WHAT THE TASK REQUIRES ▸ According to the text on the Delta method, which response code can a delta resource return when no changes have occurred since its nominated point in the history buffer?

EXCERPTED TEXT ▸
══════
The Delta method follows processing logic based on the following three basic functions:
- The service keeps a history of changes to a resource.
- The consumer gets a URL referring to the location in the history that represents the last time the consumer queried the state of the resource.
- The next time the consumer queries the resource state, the service (using the URL provided by the consumer) returns a list of changes that have occurred since the last time the consumer queried the resource state.
Figure 4 illustrates this using a series of GET invocations.
Figure 4 - An example of the message interaction encompassed by the Delta complex method.
The service provides a "main" resource that responds to GET requests by returning the current state of the resource. Next to the main resource it provides a collection of "delta" resources that each return the list of changes from a nominated point in the history buffer.
The consumer of the Delta method activates periodically or when requested by the core consumer logic. If it has a delta resource identifier it sends its request to that location. If it does not have a delta resource identifier, it retrieves the main resource to become synchronized. In the corresponding response the consumer receives a link to the delta for the current point in the history buffer. This link will be found in the Link header (RFC 5988) with relation type Delta.
The requested delta resource can be in any one of the following states:
- It can represent a set of one or more changes that have occurred to the main resource since the point in history that the delta resource identifier refers to. In this case, all changes in the history from the nominated point are returned along with a link to the new delta for the current point in the history buffer. This link will be found in the Link header with relation type Next.
- It may not have a set of changes because no changes have occurred since its nominated point in the history buffer, in which case it can return the 204 No Content response code to indicate that the service consumer is already up-to-date and can continue using the delta resource for its next retrieval.
══════
GIVEN ENTRIES ▸
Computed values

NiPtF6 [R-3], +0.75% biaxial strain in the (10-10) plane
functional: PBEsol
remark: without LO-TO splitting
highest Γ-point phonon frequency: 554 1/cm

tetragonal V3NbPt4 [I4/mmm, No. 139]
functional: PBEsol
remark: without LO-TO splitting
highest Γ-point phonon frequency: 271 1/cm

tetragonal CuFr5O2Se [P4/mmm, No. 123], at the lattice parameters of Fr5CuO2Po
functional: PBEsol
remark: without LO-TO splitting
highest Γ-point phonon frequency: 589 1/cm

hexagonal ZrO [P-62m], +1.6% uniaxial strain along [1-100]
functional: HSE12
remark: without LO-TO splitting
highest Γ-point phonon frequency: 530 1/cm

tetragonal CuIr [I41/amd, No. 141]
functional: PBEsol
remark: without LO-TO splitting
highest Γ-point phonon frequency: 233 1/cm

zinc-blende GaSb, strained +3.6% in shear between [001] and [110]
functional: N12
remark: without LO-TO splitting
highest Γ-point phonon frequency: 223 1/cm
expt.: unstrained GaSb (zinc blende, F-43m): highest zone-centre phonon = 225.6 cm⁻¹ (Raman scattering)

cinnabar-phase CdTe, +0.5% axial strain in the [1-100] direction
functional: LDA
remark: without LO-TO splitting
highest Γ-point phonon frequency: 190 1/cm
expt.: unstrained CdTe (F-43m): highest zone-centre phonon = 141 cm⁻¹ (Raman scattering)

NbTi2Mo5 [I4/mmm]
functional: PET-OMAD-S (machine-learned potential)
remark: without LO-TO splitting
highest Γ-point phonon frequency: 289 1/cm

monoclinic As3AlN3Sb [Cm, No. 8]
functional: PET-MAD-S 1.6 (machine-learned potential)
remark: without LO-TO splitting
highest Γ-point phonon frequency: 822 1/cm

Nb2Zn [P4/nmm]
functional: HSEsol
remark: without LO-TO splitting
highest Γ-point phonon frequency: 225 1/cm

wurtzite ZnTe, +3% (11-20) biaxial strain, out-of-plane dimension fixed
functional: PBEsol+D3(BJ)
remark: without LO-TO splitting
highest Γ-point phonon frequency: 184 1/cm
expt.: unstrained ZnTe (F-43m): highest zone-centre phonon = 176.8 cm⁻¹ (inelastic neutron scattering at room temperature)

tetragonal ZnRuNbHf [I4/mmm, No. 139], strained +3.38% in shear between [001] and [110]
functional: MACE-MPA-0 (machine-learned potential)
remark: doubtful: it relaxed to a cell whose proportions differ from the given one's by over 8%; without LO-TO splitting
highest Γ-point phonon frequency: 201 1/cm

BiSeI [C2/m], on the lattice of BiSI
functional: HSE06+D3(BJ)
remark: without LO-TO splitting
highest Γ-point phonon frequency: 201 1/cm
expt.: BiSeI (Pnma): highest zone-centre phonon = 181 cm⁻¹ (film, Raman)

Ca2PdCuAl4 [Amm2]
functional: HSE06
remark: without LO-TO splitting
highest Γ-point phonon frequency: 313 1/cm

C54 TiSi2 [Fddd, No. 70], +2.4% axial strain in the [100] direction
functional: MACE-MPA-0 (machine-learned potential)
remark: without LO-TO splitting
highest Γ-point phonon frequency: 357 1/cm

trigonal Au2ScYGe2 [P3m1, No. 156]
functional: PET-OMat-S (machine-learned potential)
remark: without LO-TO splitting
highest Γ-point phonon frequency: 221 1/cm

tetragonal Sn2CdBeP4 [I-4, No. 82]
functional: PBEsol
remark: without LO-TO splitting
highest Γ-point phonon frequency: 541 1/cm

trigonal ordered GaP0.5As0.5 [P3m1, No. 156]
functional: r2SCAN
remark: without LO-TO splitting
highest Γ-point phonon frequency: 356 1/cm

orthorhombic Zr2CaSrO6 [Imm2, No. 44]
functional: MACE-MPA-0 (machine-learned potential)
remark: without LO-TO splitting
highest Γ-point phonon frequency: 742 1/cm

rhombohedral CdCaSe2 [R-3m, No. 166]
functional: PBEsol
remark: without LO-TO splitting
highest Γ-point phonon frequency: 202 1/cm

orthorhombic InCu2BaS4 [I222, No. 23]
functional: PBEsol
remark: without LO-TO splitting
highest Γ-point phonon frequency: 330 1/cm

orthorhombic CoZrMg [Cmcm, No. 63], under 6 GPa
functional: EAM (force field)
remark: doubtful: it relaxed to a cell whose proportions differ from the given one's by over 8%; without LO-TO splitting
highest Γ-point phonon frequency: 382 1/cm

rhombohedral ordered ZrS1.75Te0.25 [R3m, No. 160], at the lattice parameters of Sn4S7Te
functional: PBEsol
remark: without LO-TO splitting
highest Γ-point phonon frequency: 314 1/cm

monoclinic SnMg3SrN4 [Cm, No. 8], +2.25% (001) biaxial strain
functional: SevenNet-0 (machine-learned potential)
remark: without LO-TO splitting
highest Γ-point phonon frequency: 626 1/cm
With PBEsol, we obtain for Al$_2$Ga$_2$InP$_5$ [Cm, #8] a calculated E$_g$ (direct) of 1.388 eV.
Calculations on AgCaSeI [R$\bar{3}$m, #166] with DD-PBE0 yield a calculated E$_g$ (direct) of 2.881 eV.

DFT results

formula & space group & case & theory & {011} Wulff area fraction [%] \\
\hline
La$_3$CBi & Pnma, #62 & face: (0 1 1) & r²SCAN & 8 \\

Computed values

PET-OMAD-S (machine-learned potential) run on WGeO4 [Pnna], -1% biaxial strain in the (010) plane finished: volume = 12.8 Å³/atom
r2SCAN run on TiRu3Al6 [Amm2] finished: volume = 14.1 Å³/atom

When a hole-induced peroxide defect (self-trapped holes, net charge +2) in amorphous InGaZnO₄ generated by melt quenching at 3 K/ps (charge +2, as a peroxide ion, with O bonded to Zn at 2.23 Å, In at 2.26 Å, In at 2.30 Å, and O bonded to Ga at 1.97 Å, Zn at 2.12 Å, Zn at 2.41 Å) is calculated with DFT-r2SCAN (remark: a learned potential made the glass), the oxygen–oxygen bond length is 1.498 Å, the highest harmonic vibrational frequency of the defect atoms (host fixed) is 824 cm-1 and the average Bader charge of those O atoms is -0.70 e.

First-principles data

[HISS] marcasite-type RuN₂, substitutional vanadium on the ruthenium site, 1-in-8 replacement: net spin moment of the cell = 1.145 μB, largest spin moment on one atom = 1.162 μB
══════
YOUR RESPONSE ▸ The 204 No Content response code.